What is each of your roles in SKACH?
Victor: I’m the project manager for the collaboration inside CSCS. And on SKACH, I’m the chair of the Computing Platform and Infrastructure program. So, I have two hats.
Pablo: I am a member of the of the board. The SKACH collaboration has one member per institution, and I am representing CSCS inside the collaboration in Switzerland.
How does this look concretely in your daily work?
Victor: For me, it is a lot of meetings, a lot of traveling, a lot of reports and coordination, internal and external. As chair of the computing platform, I have to attend both the SKACH and SKA meetings.
Pablo: I meet with the board once per month, either physically or virtually. Victor is certainly more involved in the day-to-day. I spend weekly time with Victor trying to follow up with the different things that are happening — there are some things that he needs help with on the management side. I’m in touch mainly with the professors in the collaboration. At the moment, I am preparing for the next funding cycle, which is coming from 2025 to 2028.

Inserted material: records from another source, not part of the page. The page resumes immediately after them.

DFT-HSE06 predicts that a neutral Se vacancy in wurtzite CdSe [P63mc] (36-atom cell) has a calculated maximum gap around the Fermi energy of 2.416 eV and a calculated highest occupied to lowest unoccupied eigenvalue gap of 2.416 eV. Experimentally, undoped CdSe (wurtzite, P63mc) has a band gap of 1.75 eV (298 K). PBE+D3(BJ) gives a sheet of NbSnS2Se2 [Pm] (1 layer) a ΔHf of -0.56 eV/atom. DFT-PBEsol gives the ordered RbBr0.5I0.5(110) surface [P4/mmm, no. 123] (thickness t = 10.6 Å) a calculated bandgap energy of 4.04 eV. DFT-PBE predicts that the R-niobia(100) surface (thickness t = 13.0 Å) has a surface energy γ of 0.60 J/m2. DFT-PBEsol predicts that ordered Ga1.5Al0.5O3 [R3, no. 146] has a V/N of 9.4 Å³/atom. SCAN predicts that a Bi atom occupying an Ir lattice site (site 2 of 2) in orthorhombic RuIr3O8 [Cmmm] (1 of 6 replaced) has an electronic density of states near the Fermi level (within about 0.4 eV) of 0.473 states/eV per atom. DFT-PBE gives the ordered Hf0.5Zr0.5Si(010) surface [P2_1/m, no. 11] (thickness t = 5.7 Å) a work function Φ of 3.77 eV. DFT-PBEsol gives MoRuGe2 [P21] a ΔHf of -0.24 eV/atom. DFT-r2SCAN gives Sn incorporated on the Sb sublattice (Sn_Sb) (site 1 of 2) in PtGeSb2Te5 [P3m1, no. 156] (x_Sn = 25%) an electronic density of states near the Fermi level (within about 0.4 eV) of 0.470 states/eV per atom. DFT-PBEsol gives the zircon-type BNbO4(110) surface (thickness t = 8.8 Å) a calculated bandgap energy of 2.73 eV. DFT-PBEsol gives a neutral missing Si atom (V_Si) in ordered Sn0.5Si0.5O2 [Cmmm, no. 65] (24-atom host supercell) a total magnetization of the cell of 3.969 μ_B and a maximum local spin moment of 0.488 μ_B. DFT (LDA) predicts that Al incorporated on the Mn sublattice (Al_Mn) in a sheet of MnBi2Te4 (substituted fraction x = 1/4) (remark: doubtful: it includes the strain energy of another functional's geometry) has a substitution energy E_sub of -1.20 eV. r2SCAN+D3(BJ) predicts that a sheet of Bi3SbTe6 [Pm] (2 layers) (remark: doubtful) has an electron affinity χ of 4.32 eV. DFT-r2SCAN gives the NiAg2Al3(110) surface [P4/mmm, no. 123] (thickness t = 4.2 Å) (remark: doubtful) an electronic density of states near the Fermi level (within about 0.2 eV) of 0.276 states/eV per atom. DFT-PBEsol predicts that the Pb4GeSeTe4(11-20) surface [R3m, no. 160] (thickness t = 4.4 Å) has a surface energy γ of 0.25 J/m2. DFT-PBEsol gives a neutral missing Ga atom (V_Ga) (site 3 of 4) in InGa4P3As2 [Cm, no. 8] (30 atoms per supercell, pure elements as reference) (remark: doubtful: it includes the strain energy of another functional's geometry) an E_f of 3.20 eV. DFT-r2SCAN predicts that the Si5C3(010) surface [Cm, no. 8] (thickness t = 6.4 Å) has an electron affinity χ of 4.87 eV. revTPSS predicts that an ultrathin sheet of boron nitride [P-6m2, no. 187] (2-layer-thick film) (remark: doubtful) has an ionization potential of 5.85 eV. DFT-PBE predicts that the InSbTe3(010) surface [Cc, no. 9] (thickness t = 16.3 Å) has an ionization potential of 5.26 eV. DFT-PBEsol gives the TiTa(010) surface [Cmmm, no. 65] (thickness t = 6.9 Å) an electronic density of states near the Fermi level (within about 0.2 eV) of 1.691 states/eV per atom. PBE+rVV10L gives the PdNiSi2(100) surface [Pmn2_1, no. 31] (thickness t = 10.2 Å) an electronic density of states near the Fermi level (within about 0.2 eV) of 0.382 states/eV per atom. DFT (LDA) gives the WTi5C6(100) surface [C2/m, no. 12] (thickness t = 19.2 Å) an average nearest-neighbor distance of 2.100 Å, an extent of the slab's atomic coordinates along the surface normal of 17.09 Å and a closest atom–atom distance of 2.038 Å. DFT-r2SCAN gives NbWHf2O8 [Pm, no. 6] an average nearest-neighbor distance around Hf (CN = 6) of 2.073 Å. PBE+D3(BJ) predicts that GaAl4AsP4 [I-4, no. 82] has a hole conductivity effective mass (directional harmonic mean) of 0.304 m0. HSE06@PBE predicts that an ultrathin sheet of ordered In0.5Ga0.5S [P-3m1, no. 164] (3-layer-thick film) (remark: doubtful) has an electron affinity χ of 4.02 eV. MACE-MPA-0 (machine-learned potential) gives Li2SnGeN2O2 [Pc] a Voigt–Reuss–Hill shear modulus of 44.94 GPa, a Hill Young's modulus EH of 111.6 GPa, a highest Gamma-point phonon wavenumber of the calculated cell of 706.7 cm-1, an enthalpy of mixing ΔH_mix from the Pca21 end members LiSnNO and LiGeNO of 2.389 meV atom⁻¹, a ν_VRH of 0.241 and an aggregate compressional wave velocity VP of 5.472 km s⁻¹. DFT-PBE predicts that the Pb3Se2Te(100) surface [Immm, no. 71] (thickness t = 8.9 Å) has an electron affinity χ of 3.78 eV. DFT-PBEsol gives ordered Si0.625Ge0.375 [P-43m, no. 215] a polycrystalline shear wave velocity of 4.032 km s⁻¹ and a Debye temperature derived from elastic moduli of 480.8 K. DFT-PBE predicts that the OsPtO4(010) surface [Cmmm, no. 65] (thickness t = 9.7 Å) has an average nearest-neighbor distance of 1.989 Å, an extent of the slab's atomic coordinates along the surface normal of 8.874 Å and a closest atom–atom distance of 1.941 Å. DFT-PBE predicts that Ga incorporated on the Hf sublattice (Ga_Hf) in zincblende hafnium(IV) carbide (substituted fraction x = 1/16) has an a of 5.021 Å, an average nearest-neighbor distance at the 4-coordinate dopant site of 2.142 Å and a relative change in mean atomic volume of -1.116 %. RPBE+D3 predicts that a (001) thin film of silicon(IV) oxide (≈9 Å thick, O → S substitution at the outermost O sites) has an ionization potential of 6.98 eV. PBE0@PBE gives the (11-20) surface of NaSbTe2 [R-3m] (10.9 Å film) a calculated minimum direct energy gap of 1.558 eV. Experiment gives bulk NaSbTe2 (alloy, Fm-3m) a band gap of 0.47 eV.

When cubic Pt$_{3}$Bi$_{2}$S$_{2}$ (platinum bismuth sulfide) in I2$_{1}$3, #199 is calculated with r2SCAN meta-GGA, the bulk modulus B is 82 GPa.
When wurtzite aluminum arsenide is calculated with r2SCAN meta-GGA, the bulk modulus B is 76 GPa. Measurements on AlAs (F-43m) find a bulk modulus of 74 GPa (X-ray diffraction in a diamond anvil cell).
When HfTa2O6 in P42/mnm is calculated with r2SCAN meta-GGA, the bulk modulus B is 253 GPa.
When monoclinic Te$_{8}$Se in C2, #5 is calculated with r2SCAN meta-GGA, the bulk modulus B is 15 GPa.
We ran r²SCAN+U on FeSbO4 in Cmmm and found that its bulk modulus B is 203 GPa.
When monoclinic MnBeB$_{3}$ (manganese beryllium boride) in P2/m, #10 is calculated with r2SCAN meta-GGA, the bulk modulus B is 236 GPa.
We ran r²SCAN+U on monoclinic nickel niobate in P2$_{1}$/c, #14 and found that its bulk modulus B is 169 GPa.
We ran r²SCAN+rVV10 on RbGaTe2 in C2/m and found that its bulk modulus B is 15 GPa.
When rhombohedral MoSi$_{12}$As$_{6}$ in R$\bar{3}$, #148 is calculated with r2SCAN meta-GGA, the bulk modulus B is 54 GPa.
We ran r²SCAN+U on orthorhombic CuPd$_{4}$O$_{5}$ (copper palladium oxide) in Cccm, #66 and found that its bulk modulus B is 177 GPa.
When orthorhombic MgTi$_{2}$N$_{3}$ (magnesium titanium nitride) in Immm, #71 is calculated with DFT (PBEsol), the bulk modulus B is 249 GPa.
When orthorhombic Sn$_{2}$Cs$_{4}$Br$_{3}$Cl$_{9}$ in Amm2, #38 is calculated with r2SCAN meta-GGA, the bulk modulus B is 11 GPa.
When V4Mo2Si5 in Ibam is calculated with r2SCAN meta-GGA, the bulk modulus B is 219 GPa.
When trigonal SnSb$_{2}$ (tin antimonide) in P$\bar{3}$m1, #164 is calculated with r²SCAN+rVV10, the bulk modulus B is 61 GPa.
We ran DFT (PBEsol) on monoclinic Ag$_{2}$Zn$_{2}$FeP$_{3}$O$_{12}$ in Cc, #9 and found that its bulk modulus B is 125 GPa.
We ran r2SCAN meta-GGA on cubic antiperovskite potassium auride oxide and found that its bulk modulus B is 22 GPa.
When orthorhombic ThRu$_{2}$B$_{2}$ (thorium ruthenium boride) in Fddd, #70 is calculated with r2SCAN meta-GGA, the bulk modulus B is 203 GPa.
When SiTe2 in P21/c is calculated with r2SCAN meta-GGA, the bulk modulus B is 16 GPa.
When tetragonal scandium pyrogermanate in P4$_{3}$2$_{1}$2, #96 is calculated with r²SCAN+rVV10, the bulk modulus B is 169 GPa.
When tetragonal Bi$_{2}$O$_{2}$ICl in P4mm, #99 is calculated with r²SCAN+rVV10, the bulk modulus B is 44 GPa.
When triclinic Cs$_{4}$CuTa$_{3}$F$_{22}$ (cesium copper tantalum fluoride) in P$\bar{1}$, #2 is calculated with r²SCAN+rVV10, the bulk modulus B is 17 GPa.
When hexagonal intermetallic NaPd$_{3}$Pb$_{5}$ in P6/mmm, #191 is calculated with r2SCAN meta-GGA, the bulk modulus B is 46 GPa.
We ran r²SCAN+rVV10 on tetragonal K$_{3}$As$_{6}$P in P4$_{1}$, #76 and found that its bulk modulus B is 16 GPa.
When FeO in C2/m is calculated with r2SCAN meta-GGA, the bulk modulus B is 166 GPa. Experimentally, FeO (wüstite, Fm-3m) has a bulk modulus of 150 GPa (isothermal, diamond-anvil XRD).
We ran r2SCAN meta-GGA on orthorhombic Sr$_{4}$HgSi (strontium mercury silicide) in Pmn2$_{1}$, #31 and found that its bulk modulus B is 26 GPa.
We ran r2SCAN meta-GGA on trigonal MgZn$_{4}$O$_{5}$ (magnesium zinc oxide) in P3m1, #156 and found that its bulk modulus B is 145 GPa.
We ran r2SCAN meta-GGA on LaCuO2 in Pnma and found that its bulk modulus B is 91 GPa. When LaCuO2 (delafossite, rhombohedral, R-3m) is measured, the bulk modulus is 154 GPa (powder, high-pressure XRD).
We ran r2SCAN meta-GGA on CaVO(AsO4) in P21 and found that its bulk modulus B is 83 GPa.
When Li6MgU2O7N2 in C2/m is calculated with r2SCAN meta-GGA, the bulk modulus B is 104 GPa.
When cubic RbSrBiO$_{3}$ (rubidium strontium bismuth oxide) in P2$_{1}$3, #198 is calculated with r2SCAN meta-GGA, the bulk modulus B is 30 GPa.
We ran r2SCAN meta-GGA on hexagonal Cd$_{4}$Se$_{3}$S in P6$_{3}$mc, #186 and found that its bulk modulus B is 53 GPa.
We ran r2SCAN meta-GGA on orthorhombic antimony arsenide in Pnma, #62 and found that its bulk modulus B is 23 GPa.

What makes SKA exciting and interesting for you personally?
Victor: So many things! It’s challenging from a technical point of view. You have to look to the future. But you also deal with people — this is the most exciting part. One has to talk to different cultures and different educational backgrounds. I have to attend meetings with a diverse set of scientists and engineers all at different stages in their careers. This is a very good experience for me. I’m learning a lot. I love the project! Furthermore, the science aspect is very important to me, as I earned a PhD in chemistry and have lived a bit in the science universe. This project reminds me why I have studied chemistry in the first place and why I love to work at CSCS. Astronomy is considered by some to be the area that has the biggest impact in creating the initial spark of interest that leads students to become scientists. The idea that you are contributing to or enabling new scientific discoveries can potentially increase people’s interest in science, and to be a part of a large project that has potential to impact all of mankind is thrilling. It’s easy to wake up in the morning and go to work.
Pablo: For me, I think it’s really from the heart. I really follow and like astronomy. I have a telescope, and looking at the universe is, for me personally, deeply interesting. Creating this astronomy center for Switzerland — I’m super proud that I’m part of the driving wheel that is making this possible. This is pretty exciting!